On Neoliberalism. Again.
I’m a bit late to this article, but back in July, the Cornell historian Larry Glickman offered a fascinating periodization of the term of “neoliberalism.”
Initially, Glickman argues, in the 1930s, the word was a term of abuse wielded by conservative free marketeers against New Deal liberals. The free markeeters accused the New Deal liberals of betraying the real meaning of the term “liberal” by embracing the state, constraining the market, and so on. So, said these free marketeers, the New Dealers were “neoliberal” while they, the free marketeers, were the true liberals.
Phase 2, we move to Europe and the Mont Pelerin Society, where the term takes on a positive meaning among free market intellectuals like Hayek and, for a time, back in the US, Milton Friedman. That proves to be short-lived, as Friedman ultimately opts for other words to describe the formation.
Phase 3, we’re in the late 1970s and 1980s, and Charles Peters and his little merry band of techno dudes embrace the term as a way of reforming (or gutting, take your pick) New Deal liberalism. They call themselves neoliberals. Also proves to be short-lived. (I wrote about them back in April.)
Phase 4 is where we are today: with the term largely used by the left as a term of art or criticism against, well, the shit around us.
All-around, Glickman’s is a very useful, Daniel Rodgers-style, account of the shifting meaning of the term.
Also, though this wasn’t Larry’s point, it occurred to me that the free marketeers sort of had a legitimate beef in the 1930s.
I mean, think about it this way. The term liberal—though ahistorical people like to use it as an epithet or approbation for everyone from John Locke to Hillary Clinton—didn’t come into political usage until the 19th century, where it was often associated with the cultivation of trade and markets.
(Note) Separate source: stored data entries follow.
First-principles data

HSE06 on r2SCAN geometries run on amorphous InGaZnO4 (cooled at 3 K/ps), O atom (bonded to 1 In, 2 Ga and 1 Zn; 2.93 Å from the defect) at an O vacancy holding one H (charge -1; as H on metal; the missing O was bonded to 3 In; nearest metals In at 1.9 Å, In at 1.9 Å, In at 2.0 Å, Zn at 2.9 Å and Ga at 3.5 Å) (remark: such values missed their lab check; a learned potential made the glass; metals trap two of the electrons, and in HSE06 such forms are almost never as stable as charge +1; includes a lasting rearrangement of the glass) finished: oxygen-17 quadrupolar coupling C_Q = 3.48 MHz
CCSD(T)//PBE0-D3(BJ) run on gas-phase reaction ScCp2Me → ScCp2 + Me (remark: not checked against measurements) finished: bond-breaking enthalpy at 298 K = 268.7 kJ mol⁻¹
r2SCAN+rVV10 run on ZnF2 surface with (110) orientation, ligand transfer F* + SiCl4 → Cl* + SiFCl3, which hands Cl to a top Zn atom (originally bonded to 5 F), 1.65 nm^2 surface supercell finished: chlorine-zinc distance in the transition-state geometry, for the bond that forms = 2.46 Å, silicon-fluorine distance in the transition-state geometry, for the bond that forms = 2.07 Å, Si-Cl separation at the saddle point (bond broken in the reaction) = 2.17 Å, lower bound on the imaginary frequency of the first-order saddle point = 107 cm^-1
LDA run on wurtzite AlN co-doped with Zn (6.25% of cation sites) and Mo (2.08% of cation sites), stress-free, one Al44Zn3MoN48 SQS, homogeneous ferroelectric reversal along the path through the layered-hexagonal nonpolar reference (remark: not checked against measurements) finished: activation barrier for ferroelectric switching = 174.9 meV per formula unit, ΔE between final and initial polarization states, E_final − E_initial, with dopants kept on their original sites = -5.1 meV per formula unit, c-axis spontaneous polarization, half the polarization change on switching = 134.3 μC/cm²
r2SCAN with a full core hole run on amorphous In2O3, O atom (of those within 4 Å) whose 1s level changes most at an O vacancy (charge +2) (remark: such values missed their lab check; a learned potential made the glass; some sites aren't minima in HSE06; some sites include a lasting rearrangement of the glass) finished: O K-edge XAS center-of-mass shift vs. the same atom with no defect (avg. of 16 sites) = -0.08 eV, O K-edge XANES centroid shift vs. the same atom without the defect (min of 16 sites) = -0.52 eV, O K-edge XANES centroid shift vs. the same atom without the defect (max of 16 sites) = 0.34 eV, standard deviation (1σ) of the O K-edge absorption centroid shift over 16 sites = 0.25 eV, shift of the centroid of the O K-edge absorption (relative to the same atom without the defect, mean over the 9 sites where it's bonded to 3 In) = -0.05 eV, shift of the centroid of the O K-edge absorption (relative to the same atom without the defect, mean over the 7 sites where it's bonded to 4 In) = -0.13 eV
r2SCAN on r2SCAN+rVV10 geometries run on α-cristobalite SiO2 (101) with silanol number αOH = 4.9 nm⁻² (single silanols), C atom (in C10H23MoN3; bonded to 3 H and C; one of 6 alike) of the adsorbed product of the step O-Mo(NtBu)2(NMe2)* + O → O-Mo(NtBu)2(NMeCH2)* + OH (earlier: Mo(NtBu)2(NMe2)2 binds at O-H and loses NMe2 as HNMe2), 0.61 nm⁻² coverage (remark: the product may have lower forms) finished: C Bader charge (ground state) = 0.01 e, C Bader charge (core-hole state, incl. hole charge) = -1.09 e, Bader electrons gained by the adsorbate upon core-hole creation (overestimates the charge transfer) = 0.07, highest minus lowest initial-state C 1s core-level shift (CLS) among like atoms = 0.39 eV
DD-PBE0 on HSE06 geometries run on diamond cubic Si (space group Fd-3m), Al-Al pair (Al_{Si}–Al_{Si}), q = -1, S = 1/2, approximately D3d symmetry finished: net spin magnetization summed over all Al sites = 0.52 electrons, net spin magnetization summed over all Si sites = 0.48 electrons
DD-r2SCAN run on zincblende InP, O substitutional on P (O_{P}), M_tot = 0 μ_B at q = +1, M_tot = 1 μ_B at q = 0 (remark: such values missed their lab check) finished: reorganisation energy λ for q = +1, starting at the q = 0 equilibrium geometry = 0.12 eV, Huang–Rhys factor S for relaxation in charge state +1 from the geometry of charge state 0 = 5.2, effective phonon energy ħΩ in charge state +1, along the +1/0 configuration coordinate = 20 meV, reorganisation energy λ for q = 0, starting at the q = +1 equilibrium geometry = 0.12 eV, Huang–Rhys factor S for relaxation in charge state 0 from the geometry of charge state +1 = 5.0, effective phonon energy ħΩ in charge state 0, along the +1/0 configuration coordinate = 21 meV
PBEsol + Boltzmann transport with a constant mean free path run on CsHg (space group P-1), r2SCAN-optimized geometry with lattice parameters a < b < c (remark: not checked against measurements) finished: orbital MR (B ⊥ I, Bλ = 100 T nm, three-axis average) = 2.8 %, orbital MR (B ⊥ I, Bλ = 1000 T nm, three-axis average) = 61 %, ordinary (orbital) longitudinal magnetoresistance averaged over three axes at a field–mean-free-path product of 100 T nm = 1.6 %, ordinary (orbital) longitudinal magnetoresistance averaged over three axes at a field–mean-free-path product of 1000 T nm = 28 %
PBEsol run on Re2Al (space group I4/mmm), off-center N on Re's site (remark: not checked against measurements) finished: E_f − E_f,min for N sites, Re-rich limit bounded by zero native defect formation energy = 1.89 eV, E_f − E_f,min for N sites, Al-rich limit bounded by zero native defect formation energy = 0.96 eV, formation energy relative to the most stable N site, at the midpoint of the chemical potential range = 1.43 eV
r2SCAN+rVV10 run on a 2-atom Rh cluster on bare Ge(100), with buckled dimers (p(2×2)), lowest form found, including any reaction with the surface (remark: this method missed its lab check; may include a change of the surface itself; an atom lies within the surface; it reacts with the surface, and a lower structure may well be missing) finished: E/atom above the bulk metal = 0.36 eV, mean adsorption energy per atom relative to free atoms (positive = exothermic) = 5.43 eV
rev-vdW-DF2//r2SCAN+rVV10 run on Mo(110) (clean surface), reaction MoO2Cl2 → MoOCl2* + O* at a full inhibitor layer of methanesulfonic acid (bound by MeSO3H → CH3SO3* + ½ H2; 5.9 per nm²), simulation cell cross-section 1.54 nm² (remark: not checked against measurements; includes a rearrangement of the surface; the inhibitors move aside, over an unknown barrier) finished: reaction energy from the separated reactants to the adsorbed products = -0.53 eV
RPBE//r2SCAN+rVV10 run on hydroxylated (001) surface of anatase TiO2, bearing 4.7 terminal OH groups per square nanometre, reaction O-TiCl3* + H2O → O-TiCl2(OH)* + HCl (co-reactant's ligand exchange; following O-H* + TiCl4 → O-TiCl3* + HCl; the grafted Ti is bonded to one O and one OH of the surface), periodic surface cell, 1.28 nm² (remark: not checked against measurements; other bonds change too) finished: energy of the separated products relative to the separated reactants = -0.05 eV
rev-vdW-DF2 with spin-orbit coupling run on antiparallel SnS2/H-MoTe2 heterobilayer with AbA BaC stacking (SnS2 on top), stacking sequence read from the bottom up, capital letters denote anions, lattice-matched by strain (remark: not checked against measurements; rough, as the gap is nearly or fully closed) finished: calculated band-gap energy = 0.02 eV
r2SCAN-D4//ωB97X-D3(BJ) run on gaseous Hf(NH2)(NMe2)3, name: amidotris(dimethylamido)hafnium (remark: not checked against measurements) finished: vertical ionization potential = 7.01 eV, adiabatic ionization energy (AIE) = 6.62 eV
HSE06 run on zincblende BP, Co substitutional on B (Co_{B}), chemical potentials referenced to the elemental phases (remark: a hybrid suits this metal reservoir poorly; not checked against measurements) finished: energy of defect formation with the Fermi level at the gap centre = 2.96 eV, preferred defect charge q with the electron chemical potential at mid-gap = 0.00 e, E_form at the VBM (q = +1) = 2.42 eV, E_form at the VBM (q = 0) = 2.96 eV, E_form at the VBM (q = -1) = 4.01 eV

These liberal arguments about the market and commerce were complicated—often quite different from the simplistic, pro-market arguments you hear today, in so many ways—but from the sheer standpoint of historical experience and memory: you can imagine why it would have seemed like a shock to free market folks in the 1930s to hear this term, which had for its relatively short life span (and with the possible exception of the New Liberals in the late 19th and early 20th century Britain) been associated with a positive embrace of markets and commerce and the like, suddenly come to be associated with the state’s assault on those markets. I can see why that would have been a source of some consternation.